I am trying to solve the following problem:

Let $M$ and $N$ be smooth manifolds, and suppose $P:M\to N$ is a surjective smooth submersion with connected fibers. Show that given $\alpha \in \Omega^k(M)$ there exists $\beta\in \Omega^k(N)$ such that $\alpha=P^*\beta$ if and only if $\iota_X \alpha=0$ and $L_X \alpha =0$ for every $X \in \ker(dP)$.

Solution

Let $\alpha=P^*\beta$, so by definition of pullback we have that: \begin{align} \alpha_x(X)=\beta_{P(x)}(dP(X)) \end{align} for $x \in M$ and $X\in T_xM$\ If we take $X$ such that $X\in \ker(dP)$, then $\iota_X \alpha = 0$.

To prove that $L_X \alpha =0$, we will use Cartan's magic formula: \begin{align} L_X\alpha= \iota_X d\alpha +d(\iota_X \alpha) \end{align} We already have that the second term is zero for $X\in ker(dP)$.\ Using the fact that $d(P^*\beta)=P^*d\beta$, and the definition of pullback we get that the first term in Cartan's formula becomes $d\beta_{P(x)}(dP(X))=0$ if $X\in \ker(dP)$.

Thus we have that $L_X \alpha =0$ for all $X\in \ker(dP)$.

Conversely, let us define the pullback in terms of local coordinates with $P:M\to N$ as $P(x_1,...,x_n,...,x_m)=(x_1,...,x_n)$.

Given $\alpha \in \Omega^k(M)$, we can write it as \begin{align} \alpha = \sum_{1}^{m}f_I(x_1,...,x_m) dx_I \end{align} for $I=(x_1,...,x_m)$. By hypothesis, $\iota_X \alpha =0$ for all $X\in \ker(dP)$. By the way we defined the pullback, the expression $X\in \ker(dP)$ means that $X=c_iX_i$, where $X_i=0$ for $n<i\leq m$.

The second condition $L_X \alpha =0$, with cartan's formula and the first condition means that $\iota_X d\alpha=0$. Replacing we get: \begin{align} d\alpha = \sum_{I,j}^{m}\dfrac{f_I(x_1,...,x_n)}{\partial(x_i)}dx_j\wedge dx_I \end{align} Evaluating on $X\in \ker(dP)$, we get that the change of $f_I$ in the direction of $x_i$ is zero for $n<i\leq m$. Then our conditions on alpha means that $f_I(x_1, ...,x_m)= f_I(x_1,...,x_n,0,...,0)$ for all $X\in \ker(dP)$.

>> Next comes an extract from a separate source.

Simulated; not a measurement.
{"formula": "Y2Pt5Cu2Ga", "space_group": "P4/mbm", "property": "plasma frequency and Fermi velocity", "method": {"name": "r²SCAN", "program": "The DFT code and BoltzTraP2 26.3.1", "known_error": "In our tests on 28 metals, its plasma frequencies missed the measured ones by 13% in the median and were mostly too high, most of all in the magnets Fe and FeSn, at 1.7 and 2.6 times the measured."}, "notes": ["BoltzTraP2 interpolated the bands from 2880 irreducible k-points. The sums over the Fermi surface are at 300 K, without spin–orbit coupling. The plasma frequency is Drude's, unscreened. All electrons are taken to have one mean free path λ, which isn't calculated. Correlations that make electrons heavier are left out."], "values": {"plasma_frequency_eV": 3.18, "rms_fermi_velocity_1e5_m_per_s": 4.9, "resistivity_times_mean_free_path_1e-16_ohm_m2": 26.2, "lowest_plasma_frequency_eV": 2.26, "highest_plasma_frequency_eV": 4.48, "resistivity_times_mean_free_path_along_best_axis_1e-16_ohm_m2": 14.5, "resistivity_times_mean_free_path_along_worst_axis_1e-16_ohm_m2": 43.6}, "structure": {"cell": {"a": 9.335, "c": 3.802}, "sites": [["Y", "4g", 0.1747, 0.6747, 0], ["Pt", "2c", 0, 0.5, 0.5], ["Pt", "8j", 0.0669, 0.2036, 0.5], ["Cu", "4g", 0.3765, 0.8765, 0], ["Ga", "2a", 0, 0, 0]], "relaxed_in": "r²SCAN", "starting_structure": "a calculated one from the Alexandria database"}, "ground_state": {"method": "r²SCAN", "program": "dft", "energy_above_hull_meV_per_atom": 32, "magnetic_order": "none"}, "notes_on_the_results": {"notes": ["The plasma frequency is 2.26 eV in the ab plane and 4.48 along c, with a root mean square of 3.18. On their own k-mesh, these sums have 0.27 states per eV and atom at the Fermi level.", "The resistivity times λ is 43.6 × 10⁻¹⁶ Ω m² in the ab plane and 14.5 along c, with a harmonic mean of 26.2."]}, "run_times": {"this_property": ["r²SCAN single point with band energies, 16 runs (20 atoms, 126 k-points): from 10 s (bands at 36 k-points) to 1.9 min (bands at 320 k-points) on 16 vCPUs, summing to 17 min.", "BoltzTraP2, band interpolation and Boltzmann transport, 6 runs (20 atoms, 10 bands): from 2 s (36 irreducible k-points) to 56 s (2,880 irreducible k-points) on 4 vCPUs (AMD EPYC), summing to 75 s.", "Together these used 4.6 vCPU-hours."]}}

Let $g_J= f_I\circ P$, so we have that: \begin{align} P^*\alpha = \sum_{I}^{m} f_I\circ P(x_1,...,x_m) dx_I=\sum_{J}^{n} g_J(x_1,...,x_n) dx_J=\beta \end{align}
Thus completing the proof.

I want to check this proof as I am not confident on the second part. I think I am missing something on how the $dx_i$ with $n<i\leq m$ dissappear. Also I think I am messing something up with the indices but I can't say what exactly. My professor explained me the main idea of the second part of the proof. I think I understand the general idea, but not enough to put it in rigorous terms.

Answer 1

It doesn't look so good to me. We don't necessarily have $k=1$. Let's organize ourselves:

• If $\alpha = P^*\beta$, then $X \in \ker {\rm d}P \require{cancel}$ says that $$\iota_X\alpha(X_1,\ldots, X_{k-1}) = \alpha(X,X_1,\ldots,X_k) = \beta(\cancelto{0}{{\rm d}P(X)},{\rm d}P(X_1),\ldots, {\rm d}P(X_{k-1})) = 0,$$so $\iota_X\alpha=0$. Also, we have that $$\begin{align} \mathcal{L}_X\alpha(X_1,\ldots,X_k) &= X(\alpha(X_1,\ldots,X_k)) - \sum_{i=1}^n \alpha(X_1,\ldots,[X,X_i],\ldots, X_k) \\ &= X(\beta({\rm d}P(X_1),\ldots, {\rm d}P(X_k))) - \sum_{i=1}^n \beta({\rm d}P(X_1),\ldots,{\rm d}P([X,X_i]),\ldots, {\rm d}P(X_k)) \\ &= \cancelto{0}{X(\beta({\rm d}P(X_1),\ldots, {\rm d}P(X_k)))} - \sum_{i=1}^n \beta({\rm d}P(X_1),\ldots,[\cancelto{0}{{\rm d}P(X)},{\rm d}P(X_i)]),\ldots, {\rm d}P(X_k))\\ &= 0.\end{align}$$
• Assume $\iota_X\alpha=0$ and $\mathcal{L}_X\alpha=0$ for all $X \in \ker {\rm d}P$. I don't have much time to go over all details now, but here's the idea: define $\beta$ locally using the charts given by the constant rank theorem -- $\mathcal{L}_X\alpha=0$ will allow us to define $\beta$ along the whole chart around $P(x)$ in $N$ via the flows of the vector fields $\partial_i$, with $n+1 \leq i \leq m$, since $(\mathcal{L}_{\partial_i}\alpha)_{i_1\cdots i_k} = \partial \alpha_{i_1 \cdots i_k}/\partial x^i$ (which you seem to have done, when writing $g_{i_1 \cdots i_k}(x_1,\ldots, x_n) = f_{i_1\cdots i_k}(x_1,\ldots,x_n,0\ldots,0)$), and the condition $\iota_X\alpha=0$ will say that the resulting $\beta$ is well-defined (it is not clear to me what you mean by $c_iX_i$, are you missing a sum?).